- [Questions to answer]:
1) Using the geostatistics text, explain why geostatistics tries to fit a stochastic process to the known locations of a phenomenon and associated covariates. Please keep the explanation to one to three sentences.
2) According to the geostatistics text, what was used for each observation to determine the observed species location relative to the observer?

- [Text section]:
Geostatistics is the area of statistics used to analyze and predict the values associated with spatial or spatiotemporal processes. It incorporates the spatial (and in some cases temporal) coordinates of data within the analyses. Geostatistics attempts to fit a stochastic process to the known locations of a phenomenon and associated covariates, inorder to produce a model that can be used for making wider predictions across space and time.
Here we use a dataset of species observation locations within the Naboisho conservancy in Kenya. In this example we want to ask the question how is Zebra abudaance distributed across the conservancy for a given date range, and we will use geostatistical techniques to determine this.
We start by loading the relevant libraries and data.
# Load libraries
library(tidyr)
library(dplyr)
library(sf)
library(ggplot2)
library(geosphere)
library(lwgeom)
library(PrevMap)
library(raster)
# Set filename of raw csv to load
rm(list = ls())
setwd("/Users/anthony/Documents/GitHub/ComputationalEcology/")
survey <- readRDS("data_analysis_files/naboisho/clean_survey.RData")
We can visualise all the data that has been collected within the Naboisho conservancy data set. The chart below shows the observer location, for each given species that was recorded. A compass and laser was used for each observation, to determine the observed species location relative to the observer.
# Add sf POINTs to dataframe for coords
survey <- survey %>%
# Remove observations with no long, lat data
filter(!is.na(lat) & !is.na(long)) %>%
# Create sf points with WGS84
st_as_sf(coords = c("long", "lat"), crs = 4326, remove = F)

- [Data below]:
0.4363, 0.3722, 0.8233], ["Sc", 0.1638, 0.9938, 0.941], ["O", 0.6592, 0.0068, 0.7195], ["O", 0.1755, 0.8733, 0.665], ["O", 0.4358, 0.7447, 0.835], ["O", 0.9322, 0.2696, 0.8376], ["N", 0.2835, 0.9555, 0.7871], ["N", 0.1577, 0.0137, 0.7277], ["Zr", 0.1403, 0.4814, 0.9347], ["O", 0.8447, 0.6591, 0.9568], ["N", 0.1831, 0.1689, 0.7843], ["Zr", 0.3262, 0.5349, 0.7632], ["O", 0.3418, 0.1956, 0.6684], ["Zr", 0.063, 0.7284, 0.8728], ["Zr", 0.2532, 0.7484, 0.815], ["Zr", 0.3181, 0.848, 0.6869], ["N", 0.676, 0.4433, 0.9061], ["N", 0.8429, 0.857, 0.7234], ["O", 0.9979, 0.0112, 0.6683], ["O", 0.6761, 0.5037, 0.7212]]}, "definitions": "The barrier for holes is the channel's valence edge less the insulator's, and that for electrons is the insulator's conduction edge less the channel's. By our own rule, the glass's valence edge passes over one filled level for every 20 anions, which in oxides usually puts it 0.2 to 0.7 eV under the highest, and with nitrogen can put it further. Its conduction edge passes over up to as many empty levels that are spread over fewer than ten atoms.", "notes_on_the_results": {"known_limit": "Against 12 measured cases on GaN and SiC, ten of this method's conduction edges were within about 0.8 eV, as often high as low. MgO's was about 3 eV too low, and that of an oxide of Al and Ti 1.5 eV too high. So a change in the barrier for electrons between insulators was no better than predicting none. "}, "run_times": ["r²SCAN and HSE06 on the channel's crystal (4 atoms): 11 s on 16 vCPUs (Intel Xeon).", "melt, quench and vibrations of the glass with PET-MAD, 6 runs (104 atoms): 1,438 to 1,556 s each on 4 vCPUs (AMD EPYC).", "r²SCAN relaxation of the glass in the DFT code, 6 runs (104 atoms): 113 to 595 s each on 16 vCPUs (AMD EPYC, Intel Xeon).", "levels of the glass in the DFT code, once with HSE06 and twice with dielectric-dependent PBE0, 6 runs (104 atoms): 227 to 418 s each on 16 vCPUs (AMD EPYC, Intel Xeon).", "melt and quench of the insulator on the channel with PET-MAD, 10 runs (288 atoms): 774 to 1,894 s each on 16 vCPUs (AMD EPYC).", "r²SCAN relaxation of the stack in the DFT code, 10 runs (378 atoms): 366 to 869 s each on 16 vCPUs (AMD EPYC, Intel Xeon)."]}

- [Task solutions]:
1) The fitting is done to produce a model. That model can then be used for making wider predictions across space and time.

2) A compass and laser.